Here's another piece for the essay collection--still in draft form:
THROUGH THE LOOKING GLASS
… and then I fell into the blogosphre.
It was, yes, like Alice through the looking glass. All the rules changed. I was in a different and delightful world, where anything was possible.
Here’s how it happened. It was November 5, 2004, the day I woke to the realization that the American electorate had once again chosen George W. Bush to be President of the United States.
I was appalled. By this time it was clear that the man had lied and cheated us into a disastrous war, not of necessity but of his own choosing. Katrina had not yet arrived, of course, but it was already clear that he was out of his depth in the most powerful office in the world. If his reaction to the attacks of 9/11 had seemed, at first, appropriate to a country in a state of shock, he soon showed signs of disturbing immaturity. You only had to hear him attempt to muster an answer to a reporter’s question to realize that the “commander in chief” was barely in command of the English language, let alone the national and international situation for which he was responsible. The most charitable view I personally could summon was that he was an affable buffoon, a little boy awash in the proverbial sea of troubles.
And yet he had been re-elected. It was, at first blush, just another demonstration of my individual powerlessness, a reflection of the feelings I had all too frequently experienced about myself as a writer. My voice seemed to go out into an echo chamber. No one was listening. So what could I do? I could sit around feeling sorry for myself and angry at my fellow Americans… but it seemed like a poor option, to surrender.
Otherwise, there was only one thing that I knew how to do: I could write. So I turned on my computer. (What a gift this machine has been to writers of all kinds, but that’s another story!) I turned on the computer and, in some way that remains a mystery to me, I was guided to the Blogger. I read an invitation to start my own blog. I was intrigued. I followed the prompts, not knowing where they would lead me, and gave “my blog” a title. It was “The Bush Diaries”—a title that came to me without the benefit of thought or reflection. It arrived. I wrote it down. I started my first “post” in the form of a tongue-in-cheek letter to the president.
Out of this was born a blog that became, and remains, my daily writing practice. I did realize, after two years working on “The Bush Diaries,” that I had grown weary of waking up with Bush in bed with me every morning—as I planned out what I wanted to write that day—and the blog morphed seamlessly into “The Buddha Diaries,” which continues to this day.
I said earlier that my discovery of the blogosphere changed all the rules. Until that moment my power as a writer, eventually, rested in the hands of others. I have always known at heart that writing is by definition an act of communication, and that only one half of its potential lies in the hands of the writer. The reader is the other, indispensible element. For this, I had always been dependent on the editor of a magazine or, in the case of books, on an agent and a publishing company to bring the results of my work into the hands of a reader.
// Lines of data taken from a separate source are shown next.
Formula  Symmetry  Case  Method  Remark  Ionization potential [eV]  observed
Hg$_4$CdSTe$_4$  Imm2  (100) slab, 6.8 Å film  DFT-r2SCAN  -  5.3  -
CdGaAsS  R3m  (11-20) surface, 16.2 Å film  PBEsol+D3(BJ)  -  5.3  -
SnMnS$_4$  P2/m  two-dimensional crystal, 1 layer  r²SCAN+rVV10  -  6.6  -
InSb$_3$S$_2$Te$_4$  P1  two-dimensional crystal, 1 layer  r²SCAN+D3(BJ)  doubtful  5.5  -
Cr$_2$Mg$_2$O$_7$  C2/m  (110) slab, 9.9 Å film  DFT-PBEsol  -  4.9  -
Pb4Se3Te  Imm2  (100) surface, 15.5 Å film  rMS-RPBEl  -  4.2  -
scheelite-type ScVO4  I41/a  (001) surface, 5.3 Å film  DFT (LDA)  -  8.2  -
ScInCrF6  C2  (100) surface, 11.6 Å film  DFT-r2SCAN  -  5.3  -
AgLi$_2$NaI$_4$  I$\bar{4}$2m  (100) slab, 13.2 Å film  DFT (LDA)  -  5.8  -
TaCoBaO$_5$  C2/c  (010) slab, 9.5 Å film  DFT-r2SCAN  -  5.4  -
Cs3RbNa2As2  P3m1  (11-20) surface, 10.8 Å film  DFT-HSE06  -  2.5  -
MnPt3O8  -  sheet  DFT-PBEsol  -  7.0  -
NiSrF$_4$  -  (010)-oriented slab, about 7 Å thick (on the ordered crystal's own axes), with Br for the outermost F  DFT-r2SCAN  -  7.2  -
SnPbSTe  P2$_1$/m  (010) slab, 8.6 Å film  DFT-HSE06  -  4.9  -
SnCs$_2$Cl$_6$  P$\bar{3}$m1  (10$\bar{1}$0) slab, 12.5 Å film  HISS  -  7.8  -
BiAgCs$_2$Cl$_6$  I4/m  (100) slab, 3.8 Å film  DFT-r2SCAN  -  5.3  BiAgCs2Cl6 (Fm-3m): ionisation energy = 6 eV (film, UPS)
SnZrHf$_2$S$_8$  Pm  two-dimensional crystal, 2 layers  HSE03  -  7.0  -
AuLiH$_2$  R$\bar{3}$m  (10$\bar{1}$0) slab, 9.1 Å film  DFT (LDA)  -  4.6  -
InGa4As5  Cm  (010) surface, 6.1 Å film  DFT-r2SCAN  -  5.2  -
Hg$_3$STe$_2$  Imm2  (010) slab, 13.4 Å film  DFT-HSE06  -  5.3  -
ZrMoO4  I41/amd  (110) surface, 5.3 Å film  DFT-r2SCAN  -  4.2  -
PbCdSTe  R3m  (11-20) surface, 4.2 Å film  DFT-r2SCAN  -  5.3  -
BeGeN$_2$  I$\bar{4}$2d  (110) slab, 7.4 Å film  DFT-HSE06  -  6.6  -
InBiTe2  R-3m  (11-20) surface, 9.0 Å film  DFT-PBEsol  -  4.2  -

And to attract the attention and the collaboration of these intermediaries was, believe me, no small feat. Ask any writer. Well, ask any artist, too, who has tried to find a gallery…
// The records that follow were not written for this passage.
First-principles data

Fe₄PdPtNi₁₀ [#10] by r2SCAN → density of states within about 0.4 eV of the Fermi level 0.656 states/eV per atom, spin polarisation near the Fermi level -58.05 %, largest spin moment on one atom 3.227 μB, energy of mixing from Fe2PdNi5 and Fe2PtNi5 in the Pbam structure 0.056 meV/atom
CaIn₆Sn [#123], neutral calcium vacancy defect (VCa), supercell of 32 atoms by r2SCAN (remark: doubtful) → density of states within about 0.4 eV of the Fermi level 0.415 states/eV per atom
Fe₁₁Ge₅ [#221], neutral iron vacancy defect (VFe) (next to 8 Fe), supercell of 32 atoms by PBEsol → density of states within about 0.4 eV of the Fermi level 1.043 states/eV per atom, spin polarisation near the Fermi level -5.57 %, net spin moment of the cell 26.85 μB, largest spin moment on one atom 2.621 μB
Ti₃Si [#63], bismuth replacing silicon (BiSi), 1 out of 8 by LDA (remark: doubtful: the cells may differ in a second way, such as a distortion that only some of them made, so their differences needn't come from the stated change) → density of states within about 0.4 eV of the Fermi level 1.122 states/eV per atom
NbMoCo8Al2 [P3m1], neutral Al vacancy (next to 3 Al, 12 Co and 1 Nb), 36-atom cell by PBEsol → density of states within about 0.4 eV of the Fermi level 1.312 states/eV per atom, spin polarisation near the Fermi level -7.39 %, largest spin moment on one atom 0.818 μB
CrPt₃ [#139] by r2SCAN → density of states within about 0.4 eV of the Fermi level 0.959 states/eV per atom, largest spin moment on one atom 3.087 μB [lab value: CrPt3 (Pm-3m): ordered moment = 2.88 μB (for Cr, polarized neutron diffraction)]
AgZnIn [#156], neutral silver vacancy defect (VAg), supercell of 27 atoms by r2SCAN (remark: doubtful) → density of states within about 0.4 eV of the Fermi level 0.314 states/eV per atom
modified-fluorite RuO₂, platinum replacing ruthenium (PtRu), 1 out of 8 by HISS → density of states within about 0.4 eV of the Fermi level 0.180 states/eV per atom
Hf₂TiNbN₄ [#119], neutral hafnium vacancy defect (VHf) (site 2 of 2), supercell of 32 atoms by PBEsol → density of states within about 0.4 eV of the Fermi level 0.360 states/eV per atom
NiAl2O4 [I41/amd] by r2SCAN → density of states within about 0.4 eV of the Fermi level 0.432 states/eV per atom, spin polarisation near the Fermi level -100 %, largest spin moment on one atom 1.644 μB
WNi3 [Pm-3n], Pt substituting for Ni, 4.17% Pt by AM05 → density of states within about 0.4 eV of the Fermi level 0.423 states/eV per atom
Co₂PtNi [#123], neutral oxygen at an interstitial site (Oᵢ), supercell of 32 atoms by r2SCAN+rVV10 → density of states within about 0.4 eV of the Fermi level 0.758 states/eV per atom, spin polarisation near the Fermi level -66.02 %, net spin moment of the cell 41.91 μB, largest spin moment on one atom 2.141 μB
B11 TiAg [P4/nmm], Au substituting for Ti, 1 in 16 by r2SCAN → density of states within about 0.4 eV of the Fermi level 0.607 states/eV per atom
BaAgSn₆ [#123] by r2SCAN → density of states within about 0.4 eV of the Fermi level 0.391 states/eV per atom
CoPd [#156], lithium replacing palladium (LiPd) (site 3 of 6), 16.7% Li substitution by r2SCAN → density of states within about 0.4 eV of the Fermi level 0.832 states/eV per atom, spin polarisation near the Fermi level -63.87 %, net spin moment of the cell 12.82 μB, largest spin moment on one atom 2.093 μB
Fe₃Co₄ [#139] by PBEsol → density of states within about 0.4 eV of the Fermi level 0.811 states/eV per atom, spin polarisation near the Fermi level -57.41 %, largest spin moment on one atom 2.736 μB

So this was the changed world of the blogosphere. I could write something every day of my life. I could publish it as I wished, without modification or approval from any meddling editor. And, I soon discovered, I could attract readers. I could get response. I could, in a word, communicate. What more could any writer ask for?
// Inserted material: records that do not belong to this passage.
{"compound": "Al₂CTe", "space_group": "R3m", "system": "(112̄0) surface, thickness t = 9.1 Å", "method": "HSEsol", "calculated E_g [eV]": 1.08}
{"compound": "Sc₂GaN₃", "space_group": "P3̄m1", "system": "(101̄0) surface, thickness t = 8.2 Å", "method": "revTPSS", "calculated E_g [eV]": 0.82}
{"compound": "cotunnite-type barium dihydride", "system": "(001) surface, thickness t = 15.5 Å", "method": "PBEsol", "calculated E_g [eV]": 2.48}
{"compound": "ZnGeSn2O6", "space_group": "R3", "method": "r2SCAN", "calculated E_g [eV]": 1.27}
Calculated properties

With PBEsol on HSE06 geometries, we obtain for Al on Zn's site next to a vacancy of Zn in wurtzite ZnO in P63mc (charge 0, spin 1/2, about C1 symmetry, nucleus: Zn with 4 O at 1.94 to 2.00 Å, 2.0 Å from the atom with the most spin) a quadrupole coupling constant of ⁶⁷Zn of 12.6 MHz and a net spin within the atom's Voronoi cell of 0.013 electrons.

Calculations on the tin–nitrogen complex (Sn_Ga–N_O) in IGZO in P2/m, no. 10 (Ga and Zn ordered in rows, charge +1, spin 1/2, on the O site with 2 Ga and 2 Zn at a mean 2.03 Å, about C1 symmetry, nucleus: Zn with 3 O at 1.95 to 1.99 Å and 1 N at 1.98 Å, 1.98 Å from the atom with the most spin) with r²SCAN on HSE06 geometries yield a quadrupole coupling constant of ⁶⁷Zn of 8.86 MHz and a net spin within the atom's Voronoi cell of 0.008 electrons.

Well of course there’s always the more. There’s the “book.” Even though now, thanks to the wonders of the computer and the Internet, it’s entirely possible to put out a book and market it oneself, there’s always the elusive prospect of that best-seller, that gleam in the eye of every writer, that brings with it critical response, perhaps even acclaim, perhaps even financial return on the work that has gone into the writing. Not to mention the door that one success will open to the next publication, the growing readership. Who among us writers does not strive for such an opportunity?
Still, recognizing that these optimal results are available only for the fortunate few whose writing skills prove marketable, I’ll settle for the more intimate pleasures of the blogosphere, thankful for that small but, yes, growing coterie of readers who follow what I write, and taking heart from the fact that I am a bit more than the voice crying in the wilderness. I’m able to reach people. I’m able, sometimes, to touch their lives.